Please give back only the lines below from the one containing "According to MS2, a" to the one containing "At the HSE06+D3(BJ)-ATM", each repeated word for word, both ends included.

===

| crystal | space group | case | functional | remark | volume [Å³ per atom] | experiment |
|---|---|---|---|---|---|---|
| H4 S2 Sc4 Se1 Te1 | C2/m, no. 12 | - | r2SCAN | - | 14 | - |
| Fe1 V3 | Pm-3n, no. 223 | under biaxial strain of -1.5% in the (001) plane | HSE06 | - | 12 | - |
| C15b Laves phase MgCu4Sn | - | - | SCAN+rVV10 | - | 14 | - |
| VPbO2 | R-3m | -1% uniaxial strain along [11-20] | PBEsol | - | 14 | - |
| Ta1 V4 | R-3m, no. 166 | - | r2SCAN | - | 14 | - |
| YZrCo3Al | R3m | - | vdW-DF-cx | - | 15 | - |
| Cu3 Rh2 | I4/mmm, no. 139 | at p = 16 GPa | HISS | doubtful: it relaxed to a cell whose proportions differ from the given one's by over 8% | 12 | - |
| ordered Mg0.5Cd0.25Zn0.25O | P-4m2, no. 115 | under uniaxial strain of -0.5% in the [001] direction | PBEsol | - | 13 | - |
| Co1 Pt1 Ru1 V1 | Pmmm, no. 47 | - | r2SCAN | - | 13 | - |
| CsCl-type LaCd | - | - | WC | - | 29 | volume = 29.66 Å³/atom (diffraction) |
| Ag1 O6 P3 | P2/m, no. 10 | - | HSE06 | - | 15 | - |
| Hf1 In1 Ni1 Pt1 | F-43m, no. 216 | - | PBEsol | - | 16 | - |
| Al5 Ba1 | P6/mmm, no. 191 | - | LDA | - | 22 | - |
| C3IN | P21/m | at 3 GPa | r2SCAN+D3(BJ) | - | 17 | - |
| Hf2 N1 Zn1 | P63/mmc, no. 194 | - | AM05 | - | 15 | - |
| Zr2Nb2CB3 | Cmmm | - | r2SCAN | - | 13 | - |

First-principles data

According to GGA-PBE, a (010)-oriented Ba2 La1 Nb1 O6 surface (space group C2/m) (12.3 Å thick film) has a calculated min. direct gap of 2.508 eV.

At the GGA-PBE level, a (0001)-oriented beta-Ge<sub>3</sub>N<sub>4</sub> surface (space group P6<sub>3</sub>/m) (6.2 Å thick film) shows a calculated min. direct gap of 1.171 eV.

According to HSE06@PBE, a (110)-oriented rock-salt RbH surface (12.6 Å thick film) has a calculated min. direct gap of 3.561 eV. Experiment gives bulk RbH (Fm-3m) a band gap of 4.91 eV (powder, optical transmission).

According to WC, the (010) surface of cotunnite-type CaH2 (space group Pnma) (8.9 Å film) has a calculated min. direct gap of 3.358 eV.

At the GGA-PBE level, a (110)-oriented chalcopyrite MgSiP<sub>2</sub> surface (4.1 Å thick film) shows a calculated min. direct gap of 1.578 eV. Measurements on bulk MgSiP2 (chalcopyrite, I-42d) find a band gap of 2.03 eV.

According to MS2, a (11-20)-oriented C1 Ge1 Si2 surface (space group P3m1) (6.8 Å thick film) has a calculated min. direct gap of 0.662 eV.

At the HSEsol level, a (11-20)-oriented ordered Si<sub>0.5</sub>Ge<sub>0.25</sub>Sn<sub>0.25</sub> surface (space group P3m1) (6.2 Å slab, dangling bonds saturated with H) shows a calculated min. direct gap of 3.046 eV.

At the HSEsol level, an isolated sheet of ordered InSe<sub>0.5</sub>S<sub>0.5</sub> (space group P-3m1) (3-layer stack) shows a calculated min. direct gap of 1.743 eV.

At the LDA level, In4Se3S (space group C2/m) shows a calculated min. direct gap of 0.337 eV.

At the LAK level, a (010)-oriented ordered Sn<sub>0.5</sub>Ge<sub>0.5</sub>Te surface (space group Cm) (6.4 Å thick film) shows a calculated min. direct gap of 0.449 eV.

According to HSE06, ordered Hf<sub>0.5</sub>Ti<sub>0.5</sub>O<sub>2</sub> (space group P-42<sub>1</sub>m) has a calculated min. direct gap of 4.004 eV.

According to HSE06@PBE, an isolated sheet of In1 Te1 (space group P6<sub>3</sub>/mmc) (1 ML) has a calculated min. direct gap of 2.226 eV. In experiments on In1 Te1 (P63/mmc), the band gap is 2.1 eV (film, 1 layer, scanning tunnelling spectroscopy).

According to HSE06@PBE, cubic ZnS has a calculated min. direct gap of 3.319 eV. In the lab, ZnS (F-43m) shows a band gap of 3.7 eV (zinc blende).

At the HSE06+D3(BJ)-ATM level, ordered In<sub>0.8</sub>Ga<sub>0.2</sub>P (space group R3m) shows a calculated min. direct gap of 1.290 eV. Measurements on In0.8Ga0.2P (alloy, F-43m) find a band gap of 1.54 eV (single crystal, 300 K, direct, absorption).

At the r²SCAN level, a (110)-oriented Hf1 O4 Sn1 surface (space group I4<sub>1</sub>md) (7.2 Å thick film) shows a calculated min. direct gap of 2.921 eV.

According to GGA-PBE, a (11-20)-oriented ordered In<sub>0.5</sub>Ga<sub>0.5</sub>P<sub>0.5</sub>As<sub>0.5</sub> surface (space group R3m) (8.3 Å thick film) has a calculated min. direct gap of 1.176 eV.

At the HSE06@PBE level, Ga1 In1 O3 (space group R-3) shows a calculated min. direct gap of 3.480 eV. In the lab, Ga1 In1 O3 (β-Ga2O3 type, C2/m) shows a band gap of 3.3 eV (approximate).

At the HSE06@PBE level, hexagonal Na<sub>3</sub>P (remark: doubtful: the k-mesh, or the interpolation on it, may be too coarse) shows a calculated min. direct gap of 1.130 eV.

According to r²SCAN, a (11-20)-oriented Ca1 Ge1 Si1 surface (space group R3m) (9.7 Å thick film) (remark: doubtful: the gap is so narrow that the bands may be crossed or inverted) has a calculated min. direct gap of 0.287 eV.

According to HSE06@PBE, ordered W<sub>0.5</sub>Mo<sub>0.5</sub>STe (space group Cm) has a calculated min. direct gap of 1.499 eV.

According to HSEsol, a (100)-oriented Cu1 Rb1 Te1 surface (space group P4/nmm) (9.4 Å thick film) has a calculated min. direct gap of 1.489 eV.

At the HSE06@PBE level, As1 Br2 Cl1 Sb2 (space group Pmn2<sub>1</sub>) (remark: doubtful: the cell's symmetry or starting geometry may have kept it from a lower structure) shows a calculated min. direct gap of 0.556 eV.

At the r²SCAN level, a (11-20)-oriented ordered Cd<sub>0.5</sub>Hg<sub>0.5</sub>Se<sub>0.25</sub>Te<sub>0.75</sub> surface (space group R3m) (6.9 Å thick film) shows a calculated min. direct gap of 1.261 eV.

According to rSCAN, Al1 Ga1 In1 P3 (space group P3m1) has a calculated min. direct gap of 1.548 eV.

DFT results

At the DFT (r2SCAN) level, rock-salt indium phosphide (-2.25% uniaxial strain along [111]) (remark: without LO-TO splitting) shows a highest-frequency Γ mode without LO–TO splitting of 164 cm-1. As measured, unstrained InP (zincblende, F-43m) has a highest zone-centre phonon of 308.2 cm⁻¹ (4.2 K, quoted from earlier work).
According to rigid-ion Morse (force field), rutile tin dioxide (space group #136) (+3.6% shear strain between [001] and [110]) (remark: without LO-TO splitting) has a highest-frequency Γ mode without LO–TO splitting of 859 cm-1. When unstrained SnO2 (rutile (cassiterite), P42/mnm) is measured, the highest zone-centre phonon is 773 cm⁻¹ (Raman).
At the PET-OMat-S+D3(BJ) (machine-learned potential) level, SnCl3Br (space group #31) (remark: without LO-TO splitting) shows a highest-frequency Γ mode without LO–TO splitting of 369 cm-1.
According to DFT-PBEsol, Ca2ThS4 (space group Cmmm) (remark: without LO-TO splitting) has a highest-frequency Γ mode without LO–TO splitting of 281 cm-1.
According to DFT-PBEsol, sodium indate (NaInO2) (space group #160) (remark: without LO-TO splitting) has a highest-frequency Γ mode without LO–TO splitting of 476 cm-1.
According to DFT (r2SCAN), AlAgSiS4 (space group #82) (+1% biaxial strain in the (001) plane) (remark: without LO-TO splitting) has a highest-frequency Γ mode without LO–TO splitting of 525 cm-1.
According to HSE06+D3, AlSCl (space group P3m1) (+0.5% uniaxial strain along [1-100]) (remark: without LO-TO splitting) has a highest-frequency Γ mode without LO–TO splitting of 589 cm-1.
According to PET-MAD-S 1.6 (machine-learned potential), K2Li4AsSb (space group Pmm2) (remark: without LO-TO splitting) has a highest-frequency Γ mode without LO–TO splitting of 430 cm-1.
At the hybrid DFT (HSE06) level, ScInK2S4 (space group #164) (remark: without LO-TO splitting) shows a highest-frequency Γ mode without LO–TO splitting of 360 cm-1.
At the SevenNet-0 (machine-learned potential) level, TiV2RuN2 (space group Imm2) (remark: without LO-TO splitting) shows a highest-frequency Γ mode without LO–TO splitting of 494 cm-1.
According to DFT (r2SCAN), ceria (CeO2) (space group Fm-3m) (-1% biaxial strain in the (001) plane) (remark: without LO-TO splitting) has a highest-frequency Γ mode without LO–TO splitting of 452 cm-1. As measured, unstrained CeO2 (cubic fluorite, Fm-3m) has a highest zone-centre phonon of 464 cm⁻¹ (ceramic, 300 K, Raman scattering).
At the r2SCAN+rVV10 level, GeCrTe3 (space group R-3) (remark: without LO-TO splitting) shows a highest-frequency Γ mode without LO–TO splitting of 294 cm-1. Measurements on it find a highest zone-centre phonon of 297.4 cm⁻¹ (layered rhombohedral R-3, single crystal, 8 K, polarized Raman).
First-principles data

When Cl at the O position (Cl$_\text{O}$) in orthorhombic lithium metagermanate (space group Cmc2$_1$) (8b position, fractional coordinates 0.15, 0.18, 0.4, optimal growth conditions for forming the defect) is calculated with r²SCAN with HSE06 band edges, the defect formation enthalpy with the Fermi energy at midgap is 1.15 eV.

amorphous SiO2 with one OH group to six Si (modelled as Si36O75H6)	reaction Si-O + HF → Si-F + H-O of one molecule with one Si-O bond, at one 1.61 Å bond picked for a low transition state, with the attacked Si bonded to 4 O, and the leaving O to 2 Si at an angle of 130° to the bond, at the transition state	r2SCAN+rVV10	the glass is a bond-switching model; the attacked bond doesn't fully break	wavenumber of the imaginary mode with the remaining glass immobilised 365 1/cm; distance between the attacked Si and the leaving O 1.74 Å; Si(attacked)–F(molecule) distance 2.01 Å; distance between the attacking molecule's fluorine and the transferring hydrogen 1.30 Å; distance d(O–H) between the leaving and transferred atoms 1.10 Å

===

• [ANSWER TO THE EXERCISE]
According to MS2, a (11-20)-oriented C1 Ge1 Si2 surface (space group P3m1) (6.8 Å thick film) has a calculated min. direct gap of 0.662 eV.

At the HSEsol level, a (11-20)-oriented ordered Si<sub>0.5</sub>Ge<sub>0.25</sub>Sn<sub>0.25</sub> surface (space group P3m1) (6.2 Å slab, dangling bonds saturated with H) shows a calculated min. direct gap of 3.046 eV.

At the HSEsol level, an isolated sheet of ordered InSe<sub>0.5</sub>S<sub>0.5</sub> (space group P-3m1) (3-layer stack) shows a calculated min. direct gap of 1.743 eV.

At the LDA level, In4Se3S (space group C2/m) shows a calculated min. direct gap of 0.337 eV.

At the LAK level, a (010)-oriented ordered Sn<sub>0.5</sub>Ge<sub>0.5</sub>Te surface (space group Cm) (6.4 Å thick film) shows a calculated min. direct gap of 0.449 eV.

According to HSE06, ordered Hf<sub>0.5</sub>Ti<sub>0.5</sub>O<sub>2</sub> (space group P-42<sub>1</sub>m) has a calculated min. direct gap of 4.004 eV.

According to HSE06@PBE, an isolated sheet of In1 Te1 (space group P6<sub>3</sub>/mmc) (1 ML) has a calculated min. direct gap of 2.226 eV. In experiments on In1 Te1 (P63/mmc), the band gap is 2.1 eV (film, 1 layer, scanning tunnelling spectroscopy).

According to HSE06@PBE, cubic ZnS has a calculated min. direct gap of 3.319 eV. In the lab, ZnS (F-43m) shows a band gap of 3.7 eV (zinc blende).

At the HSE06+D3(BJ)-ATM level, ordered In<sub>0.8</sub>Ga<sub>0.2</sub>P (space group R3m) shows a calculated min. direct gap of 1.290 eV. Measurements on In0.8Ga0.2P (alloy, F-43m) find a band gap of 1.54 eV (single crystal, 300 K, direct, absorption).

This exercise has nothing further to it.